§ What you need to do
Locate each line with the string "Young" in the listing below and copy it.

§ Exercise inputs
HSE06+D3 run on ZnMoO4 (P-1) (remark: D3 may have made this false) finished: ε(0) = 8.3 [experiment: static permittivity 8.67 (ceramic, microwave frequency)]
HSE06 hybrid DFT run on CdIn2S4 (Fd-3m) finished: unit-cell parameter a = 10.906 Å [experiment: a = 10.86 Å (spinel)]
HSE06, corrected for spin-orbit coupling run on α-O2Te finished: E_f = -0.91 eV/atom [experiment: formation enthalpy -77.1 kcal/mol (298 K)]
GGA-PBE run on spinel Cr2HgS4 finished: E_f = -0.58 eV/atom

Q: What does r²SCAN+rVV10 with HSE06 band edges give for a tetragonal Ir3Si (101)/tetragonal Sr3SiO5 (110) Schottky contact (remark: this method failed a lab check: a barrier's change between two metals on one substrate)?
A: The n-type SBH is 3.45 eV and the p-type SBH is 2.16 eV.

Task: estimate the HSE06 with r²SCAN's spin-orbit shift result for HfS2 on WSTe (remark: unreliable, as it has next to no gap).
Answer: calculated band gap of WSTe 1.649 eV and calculated band gap of HfS2 2.007 eV

Task: estimate the r²SCAN with HSE06 band edges result for a largely disordered Sr3Mo gate electrode on a-Al2O3, with 4.5 O/nm² at the interface (remark: a learned potential made the glass; doubtful).
Answer: p-type SBH 5.362 eV

Task: estimate the r²SCAN+rVV10 with HSE06 band edges result for the cubic ZnSe (110)/tetragonal AlGaAs2 (100) [zincblende (110)] heterointerface (remark: not checked against measurements).
Answer: valence-band offset (ZnSe minus AlGaAs2) -0.87 eV and conduction-band offset (ZnSe minus AlGaAs2) -0.28 eV

Q: What does r²SCAN+rVV10 give for P4/mmm CoPt(101) on P-3m1 SrMg2Bi2(0001)?
A: The shortest film–substrate distance is 2.60 angstrom and the interface dipole potential is 1.71 eV.

Task: estimate the r²SCAN+rVV10 result for the hexagonal Zr (0001)/tetragonal PbTiO3 (100) interface.
Answer: shortest film–substrate distance 2.11 angstrom and interface dipole potential 0.94 eV

Task: estimate the dielectric-dependent PBE0 result for amorphous Ho0.8Ta0.2O1.7 on Si (remark: a learned potential made the glass; this method failed its lab check; 4f levels left out).
Answer: calculated E_g,ins 5.862 eV

Task: estimate the r²SCAN+rVV10 result for the rhombohedral HgIn (01-12)/orthorhombic MgB7 (001) interface (remark: this method failed a lab check: work of separation).
Answer: work of interfacial separation 1.77 J/m2

Task: estimate the r²SCAN+rVV10 result for a CuZn (110)/ε-TaN-structured TaN (11−20) stack.
Answer: work of separation (WoS) 1.70 J/m2, W_adh (upper limit 2 × metal surface energy) 1.70 J/m2, Young contact angle θ_Y 87 ° and equilibrium interfacial distance d_0 1.95 angstrom

Task: estimate the r²SCAN with HSE06 band edges result for crystalline Re on amorphous HfO2 with 4.5 O/nm² between them (remark: a learned potential made the glass; doubtful).
Answer: p-type SBH 3.474 eV

Task: estimate the r2SCAN meta-GGA result for TaTi on amorphous HfSiO4 (remark: a learned potential made the glass).
Answer: vacuum WF of the gate electrode with the dielectric removed 3.495 eV and unrelaxed work of adhesion 2.489 J/m2

Task: estimate the r²SCAN+rVV10 with HSE06 band edges result for Pna21 CdP2(100) on F-43m ZnTe(110).
Answer: valence-band offset (CdP2 minus ZnTe) 0.25 eV and conduction-band offset (CdP2 minus ZnTe) 0.33 eV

With B3LYP, we obtain for rhombohedral LiCuRuBr6 (R3, #146) a largest spin moment on one atom of 0.964 μB.

With HSE06, we obtain for a thin film exposing the (010) face of RbCo3O6 (about 13 Å thick, orientation given in the ordered crystal's axes, with rhodium in place of the outermost cobalt) a largest spin moment on one atom of 1.069 μB.

With r²SCAN+rVV10, we obtain for the tetragonal PdNi4Cu4 (001) surface (I4/mmm, #139) (film 3.5 angstroms in thickness) a largest spin moment on one atom of 0.764 μB.

Calculations on cubic SrLaCoH6 (F-43m, #216) with HSE06 (remark: doubtful) yield a largest spin moment on one atom of 1.434 μB.

With PBEsol, we obtain for Rb2MnF4 (C2/m) (remark: doubtful: it relaxed to a cell whose proportions differ from the given one's by over 8%) a largest spin moment on one atom of 4.487 μB.

Calculations on cubic Ba2CrNbO6 (Fm-3m, #225) with PBEsol+SOC (remark: not the ground state) yield a largest spin moment on one atom of 2.657 μB and a largest orbital moment on one atom, in size of 0.039 μB.

With PBEsol+SOC, we obtain for BaCrSeO6 (C2) a largest spin moment on one atom of 1.854 μB and a largest orbital moment on one atom, in size of 0.035 μB.

With r²SCAN, we obtain for UWB4 (Cmmm) (remark: doubtful) a largest spin moment on one atom of 1.558 μB.

With PBEsol, we obtain for the rhombohedral MgCoO3 (0001) surface (R-3, #148) (film 4.5 angstroms in thickness) a largest spin moment on one atom of 0.730 μB.

With SOGGA, we obtain for Ga substituting for Al (next to 3 Ag, 6 Al and 3 Co) in Co2AgAl2 (R3m) (1 in 14) a largest spin moment on one atom of 1.199 μB.

With HISS, we obtain for the tetragonal Y2MnAsO8 (100) surface (I-4m2, #119) (film 10.6 angstroms in thickness) a largest spin moment on one atom of 1.663 μB.

Calculations on Mn3B2O6 (Pnnm) with AM05+U (remark: not the ground state) yield a largest spin moment on one atom of 4.665 μB.

Calculations on rhombohedral CaMn2SnO6 (R3, #146) with r²SCAN yield a largest spin moment on one atom of 4.105 μB.

Calculations on a neutral Ge vacancy in Gd2Ge2O7 (C2/m) (33-atom cell) with PBEsol yield a largest spin moment on one atom of 6.846 μB.

With r²SCAN, we obtain for tetragonal MoO2 (remark: doubtful: differences from other cells or methods may come from unequal k-meshes, smearings or other settings) a largest spin moment on one atom of 1.365 μB.

With PBEsol, we obtain for the point defect Mo(Ge) in clinopyroxene MgGeO3 (on 1 of 8 sublattice sites) (remark: doubtful: two programs disagree under PBEsol) a largest spin moment on one atom of 0.922 μB.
1. B2 CoAl [Pm-3m], Cu substituting for Co, 1 in 16: r²SCAN unit cell dimension a 2.832 Å, average of the 8 shortest interatomic distances from the doping site 2.479 Å, change in average atomic volume 0.919 %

Calculated properties

hexagonal Ba1 Si2 (P6/mmm, No. 191); r2SCAN; atomic volume 25.0 Å^3/atom [experiment: volume = 26.87 Å³/atom (diffraction)]
trigonal Al1 In4 N6 Sc1 (P3m1, No. 156), under 15 GPa; PBEsol (remark: without LO-TO splitting); top zone-centre optical mode 814 cm⁻¹
orthorhombic Co1 Mn1 Ni6 (Pmm2, No. 25); LDA (remark: doubtful: it includes the strain energy of another functional's geometry); formation energy per atom 0.01 eV/atom
LiNi5O5F (P4/mmm); PBE+U; calculated gap between occupied and unoccupied bands at the sampled k-points (may overestimate the band gap, reported as 0 below 0.1 eV) 3.25 eV
hexagonal ordered Hg0.5Zn0.5S (P6_3mc, No. 186); MACE-MPA-0+D3(BJ) (machine-learned potential); minimum optical phonon frequency ω_min at the Γ point (imaginary modes negative) 26.65 cm⁻¹
trigonal Co1 Ni1 Pt2 (P3m1, No. 156), (0001) biaxial strain, ε = -1.5%; PBEsol; unit-cell parameter a 2.624 Å; c-axis lattice parameter 8.629 Å; mass density 16.39 g/cm^3; nearest-neighbor distance averaged over all atoms 2.510 Å; minimum first-shell coordination distance d_min of Pt 2.605 Å; maximum distance from Pt to its first-shell neighbors 2.914 Å
trigonal ordered GaTe0.25Se0.75 (P3m1, No. 156); HSE06 (remark: doubtful: it includes the strain energy of another functional's geometry); energy measured from that of the P-3m1 ordering with an unlike-pair fraction of 17% -0.238 meV atom⁻¹
tetragonal Ni1 Pt6 Si1 (P4/mmm, No. 123); PBE (remark: doubtful); max. atomic spin moment m_s 0.524 μB
Cu2Pt3 (P-3m1); PBE; ρ_0λ along c 6.708 10⁻¹⁶ Ω m²
Ti8C5 (R-3m), +0.75% uniaxial strain along [0001]; PET-OMAD-S (machine-learned potential); atomic volume 12.1 Å^3/atom
tetragonal Al2 Ba1 Hf1 O6 (P4/mmm, No. 123); PBE; formation energy per atom -2.81 eV/atom
SrTiO3 (P63/mmc), +2.4% biaxial strain in the (0001) plane; PBE; average electron effective mass 0.67 m0 [experiment: SrTiO3 (phase not stated): electron mass = 5.1 m_e (7.5e+19 carriers per cm³, 4.2 K, density-of-states, all ellipsoids, n-type hydrogen-reduced, magnetic susceptibility)]
orthorhombic Ta3 W2 (Fmmm, No. 69), [100] axis strained uniaxially by -3%; PBEsol; density of states within about 0.2 eV of the Fermi energy 0.811 states/eV per atom; strain energy 12.69 meV atom⁻¹; uniaxial stress σ (positive in tension) -7.821 GPa
monoclinic Al8 S1 Se5 Te2 (Pm, No. 6); PBE+D3(BJ); formation energy per atom -0.57 eV/atom
Sb2Ga2PAs3 (Pm); r2SCAN; calculated energy gap 1.00 eV
orthorhombic Cd1 Ge1 O4 Zn1 (Imma, No. 74), (010) biaxial strain, ε = +1.5%; PBEsol; atomic volume 11.7 Å^3/atom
DFT results

Task: estimate the r2SCAN result for a film with its surfaces parallel to the (010) planes of NiCo2AgF8 (about 10 Å thick (on the ordered crystal's own axes), with Cl for the outermost F).
Answer: work function Φ 6.58 eV

Task: estimate the optB88-vdW result for the (10-11) surface of RhPt2Al4 (space group R-3m) (10.8 Å film).
Answer: work function Φ 4.28 eV

Task: estimate the LDA result for the (100) facet of Pd3Se2 (space group Cmcm, orthorhombic) (3.6 Å film).
Answer: work function Φ 5.13 eV

Q: What does HSE12s give for a two-dimensional structure of TaHf2S3Te3?
A: The work function Φ is 4.70 eV.

Q: What does HSE03 give for a (111) film of CoPt3 (about 11 Å thick, with Fe for the outermost Co)?
A: The work function Φ is 5.29 eV.

Task: estimate the r2SCAN result for the (110) facet of AgLaMgCa (space group P4mm, tetragonal) (5.3 Å film).
Answer: work function Φ 2.98 eV

Q: What does rSCAN give for a two-dimensional structure of PtNbSe2Te2 (remark: doubtful)?
A: The work function Φ is 4.57 eV.

Task: estimate the r2SCAN result for the (001) facet of IrHf2 (space group I4/mmm, tetragonal) (5.2 Å film) (remark: doubtful).
Answer: work function Φ 3.77 eV

Q: What does HSE06 give for the (100) surface of BaNiGa3 (space group I4mm) (6.6 Å film)?
A: The work function Φ is 3.27 eV.

Q: What does r2SCAN give for the (010) facet of V5Ge (space group Cmmm, orthorhombic) (6.1 Å film)?
A: The work function Φ is 5.04 eV.

Q: What does HSE06 give for the (001) surface of WRu12 (space group Im-3) (10.7 Å film)?
A: The work function Φ is 4.87 eV.

Q: What does r2SCAN+SOC give for the (010) surface of Ca2AgGaN (space group P21/m) (5.4 Å film)?
A: The work function Φ is 2.88 eV.

Q: What does r2SCAN give for a film with its surfaces parallel to the (100) planes of GaCu2Ca2 (about 8 Å thick, with Mg for the outermost Ca)?
A: The work function Φ is 4.16 eV.

Q: What does PBEsol give for the (11-20) surface of Ba2PtSi (space group R3m) (8.6 Å film)?
A: The work function Φ is 2.46 eV.

Q: What does PBEsol give for a film with its surfaces parallel to the (0001) planes of Au3Sb2 (about 8 Å thick, with Ni for the outermost Au)?
A: The work function Φ is 4.41 eV.

Q: What does PBEsol give for the (100) facet of IrLaGe2Si (space group I4mm, tetragonal) (8.8 Å film)?
A: The work function Φ is 4.21 eV.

A hydrogen interstitial in calcium tungstate [#88] was studied in the study of a defect (r2SCAN, against HSE06's band edges), where its defect's formation energy in mid-gap, under the growth that favours it equals 1.00 eV.

Within HSE, Zn2PBr [#33] is found to have a volume of 24 Å³ per atom.

GaAlTe2 [R3m] was studied in r2SCAN+rVV10, where its volume equals 31 Å³ per atom.

BiPb2TlLi8O12 [#3] was studied in r²SCAN, where its shear modulus equals 47 GPa and its Young's modulus equals 121 GPa.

Formula  Space group  Case  Method  Remark  Result  lab value
B1 barium selenide  -  (110) face, slab thickness = 14.1 Å  HSE06@PBE  -  ionization potential 4.50 eV  BaSe (cubic, Fm-3m): ionisation energy = 4.7 eV (298 K, photoelectric threshold)
Co₂PAs  Pmn2₁, No. 31  (010) face, slab thickness = 15.6 Å  PBEsol  -  density of states within about 0.2 eV of the Fermi level 0.640 states/eV per atom  -
Ca2Mg4AsBi3  P3m1  -  revTPSS  -  computed widest gap near the Fermi level 0.624 eV; computed gap between filled and empty levels 0.624 eV  -
TiWCP  R3m  (11-20) surface, 4.7 Å film  PET-OMat-S (machine-learned potential)  -  surface energy 1.90 J/m2  -
beta-silicon nitride  P6₃/m, No. 176  (0001) face, slab thickness = 5.8 Å  PBE  -  ionization potential 6.19 eV  -
1T-HfS2  P-3m1  sheet, 2 layers  optB86b-vdW  -  computed smallest direct gap 1.994 eV  -
PtSeTe  P3m1, No. 156  neutral tellurium vacancy, 27 atoms/cell  vdW-DF-C09  doubtful  density of states within about 0.4 eV of the Fermi level 0.414 states/eV per atom  -
GeCu₂O₄  I4̄2m, No. 121  -  PBE  -  formation energy -0.87 eV/atom  -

Calculated properties

CaCdZnS3 (P3m1, #156) by PBE -> incompressibility 49 GPa
MgSnN2 (P3m1) by LDA -> incompressibility 126 GPa
IrCo (C2/m, #12) by MACE-MPA-0 (machine-learned potential) -> incompressibility 274 GPa
IrPtSi2 (Pmn21, #31) by PET-OMat-S (machine-learned potential) -> incompressibility 202 GPa
antifluorite Mg2Si by PBEsol -> incompressibility 56 GPa; vs experiment: bulk modulus 55 GPa (Voigt average from measured stiffnesses)
NiO (R-3m) by PBEsol -> incompressibility 224 GPa; vs experiment: bulk modulus 170.99 GPa (trigonal, single crystal, 296 K, isothermal, Hill average, ultrasonic pulse)
wurtzite GaAs by GFN1-xTB (tight binding) -> incompressibility 55 GPa; vs experiment: GaAs (F-43m): bulk modulus 74.7 GPa
L12 TiAl3 (Pm-3m) by EAM (force field) -> incompressibility 50 GPa; vs experiment: TiAl3 (I4/mmm): bulk modulus 97 GPa (ultrasonic pulse echo)
NiAuCu2Sn4 (P3m1, #156) by PBE -> incompressibility 89 GPa
Zn2TiSiO6 (P4/mmm, #123) by rigid-ion Morse (force field) -> incompressibility 188 GPa
Ga4AsPN2 (P-42m) by PBEsol -> incompressibility 111 GPa
CuZn5Te6 (P3m1, #156) by PET-OMat-S (machine-learned potential) -> incompressibility 43 GPa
Fe2Sb2O7 in C2/m, on the lattice of Fe2As2O7 by CHGNet 0.3.0 (machine-learned potential) (remark: doubtful: it relaxed to a cell whose proportions differ from the given one's by over 8%; without LO-TO splitting) => highest zone-center phonon 856 cm-1
SAt in P-1, triclinic, using the SeAt cell parameters by r2SCAN+D3(BJ) (remark: without LO-TO splitting) => highest zone-center phonon 444 cm-1
zinc-blende CdSe in F-43m, cubic, -3% (110) biaxial strain by PBEsol (remark: without LO-TO splitting) => highest zone-center phonon 176 cm-1 [experiment: unstrained CdSe (zincblende, F-43m): zone-centre TO phonon 169 cm⁻¹ (300 K)]
Sb$_{2}$S$_{2}$Se in R-3m, rhombohedral, under 4.5 GPa by LDA (remark: without LO-TO splitting) => highest zone-center phonon 295 cm-1
CsBaF$_{3}$ in R3c, rhombohedral, using the FrBaF$_{3}$ cell parameters by PBEsol (remark: without LO-TO splitting) => highest zone-center phonon 364 cm-1
KNaCu$_{2}$Se$_{2}$ in P-3m1, trigonal, -3% biaxial strain in (0001), no Poisson relaxation by r²SCAN (remark: without LO-TO splitting) => highest zone-center phonon 246 cm-1
Si$_{2}$Ge$_{3}$C in Imm2, orthorhombic, [010]–[100] shear strain: +0.75% by MACE-MPA-0 (machine-learned potential) (remark: without LO-TO splitting) => highest zone-center phonon 485 cm-1
Ni$_{2}$Ge$_{2}$STe$_{3}$ in R3m, rhombohedral, using the Pb$_{2}$Ge$_{2}$STe$_{3}$ cell parameters by PBEsol (remark: without LO-TO splitting) => highest zone-center phonon 171 cm-1
La$_{2}$MgZnN in P4/mmm, tetragonal, under 1.5 GPa by r²SCAN (remark: without LO-TO splitting) => highest zone-center phonon 543 cm-1
BaSrF$_{2}$ in R-3m, rhombohedral, +3% biaxial strain in (0001), no Poisson relaxation by r²SCAN (remark: without LO-TO splitting) => highest zone-center phonon 271 cm-1
InGeAsS in P3m1, trigonal by PET-OMAD-S+D3(BJ) (machine-learned potential) (remark: without LO-TO splitting) => highest zone-center phonon 287 cm-1
In$_{2}$Ga$_{3}$N$_{4}$Sb in R3m, rhombohedral by r²SCAN (remark: without LO-TO splitting) => highest zone-center phonon 709 cm-1
VNi in Cmmm, orthorhombic, using the VRh cell parameters by HSE06 (remark: without LO-TO splitting) => highest zone-center phonon 239 cm-1
In$_{2}$Ga$_{2}$Al$_{3}$Sb$_{7}$ in R3m, rhombohedral by PBEsol (remark: without LO-TO splitting) => highest zone-center phonon 320 cm-1
SrSiF$_{6}$ in Fm-3m, cubic by r²SCAN (remark: without LO-TO splitting) => highest zone-center phonon 715 cm-1
LiCu3TiTe4 in P-43m by PET-MAD-S 1.6 (machine-learned potential) (remark: without LO-TO splitting) => highest zone-center phonon 311 cm-1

Simulation summary

Crystal	Space group	Method	Remark	Result
BaLaMgO₆Ru	#82	HSE06 hybrid DFT	-	theoretical lowest direct bandgap 2.59 eV
LaRu₄Sc₅	#123	r2SCAN meta-GGA	-	average net Bader charge per La atom -0.21 e; average net Bader charge per Sc atom 1.41 e; average net Bader charge per Ru atom -1.71 e
Fe4Ge	P-1	r2SCAN meta-GGA	metallic, and in good metals electrons carry most of the heat	B/G ratio 2.32; longitudinal acoustic velocity 5.70 km s⁻¹; shear-wave speed cs 2.98 km s⁻¹; average acoustic velocity 3.34 km s⁻¹; T_Debye 432 K; κL,min 1.2 W/mK
AlLiPdSc	#216	r2SCAN meta-GGA	-	number of electrons in occupied 3d states per Sc atom 1.8; centre of gravity of the occupied Sc 3d states with respect to the Fermi energy -1.76 eV; number of electrons in occupied 4d states per Pd atom 9.3; centre of gravity of the occupied Pd 4d states with respect to the Fermi energy -3.55 eV; number of electrons in occupied 3p states per Al atom 2.8; centre of gravity of the occupied Al 3p states with respect to the Fermi energy -1.96 eV
Ni₇Ti	#187	r2SCAN meta-GGA	-	color coordinate L* 82; CIE a* 0.00; CIELAB yellow-blue coordinate b* 0.00; C*ab 0.00
MnNi₂Rh	#119	r2SCAN meta-GGA	-	average imaginary part of the interband relative permittivity (800–2500 nm) 60
Au₅In₂Sb₂	#164	r2SCAN meta-GGA	-	E_f -0.09 eV per atom
CuRhTi	#62	r2SCAN meta-GGA	-	partial DOS of Ti 3d states at EF per eV and Ti atom 0.99; partial DOS of Rh 4d states at EF per eV and Rh atom 0.25; partial DOS of Cu 3d states at EF per eV and Cu atom 0.15
BaPd2As2	I4/mmm	r2SCAN meta-GGA	-	average Bader volume of Ba 24.4 Å³; average Bader volume of Pd 20.1 Å³; average Bader volume of As 20.8 Å³
MgMo₂Si₂	#127	r2SCAN meta-GGA	-	average net Bader charge per Mg atom 1.61 e; average net Bader charge per Mo atom -0.08 e; average net Bader charge per Si atom -0.72 e
CePtSn	P-62m	r2SCAN meta-GGA	-	main component Vzz of the EFG tensor at Sn 8.47 ×10²¹ V/m²; asymmetry parameter of the electric field gradient at Sn 0.01
SbSnV₆	#200	r2SCAN meta-GGA	-	partial DOS of V 3d states at EF per eV and V atom 1.07; partial DOS of Sn 5s states at EF per eV and Sn atom 0.004; partial DOS of Sn 5p states at EF per eV and Sn atom 0.082; partial DOS of Sb 5s states at EF per eV and Sb atom 0.004; partial DOS of Sb 5p states at EF per eV and Sb atom 0.045
Sr4CrN4	Pnma	HSE06 hybrid DFT	-	theoretical lowest direct bandgap 2.26 eV; theoretical band gap with SOC 2.04 eV
Sc2RuAl3	P63/mmc	r2SCAN meta-GGA	-	magnetization M 0.07 μ_B/atom
Ca₃Mg₂Zn	#63	r2SCAN meta-GGA	-	cell volume per atom 29.6 Å³ per atom
Ba2SiTe5	Cm	r2SCAN+rVV10	-	E_hull 79 meV atom⁻¹; cohesive energy of the solid 3.78 eV per atom; mass per unit volume 5.07 g/cm3; DFT+SOC formation energy -1.051 eV per atom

§ Response for this exercise
Answer: work of separation (WoS) 1.70 J/m2, W_adh (upper limit 2 × metal surface energy) 1.70 J/m2, Young contact angle θ_Y 87 ° and equilibrium interfacial distance d_0 1.95 angstrom
BiPb2TlLi8O12 [#3] was studied in r²SCAN, where its shear modulus equals 47 GPa and its Young's modulus equals 121 GPa.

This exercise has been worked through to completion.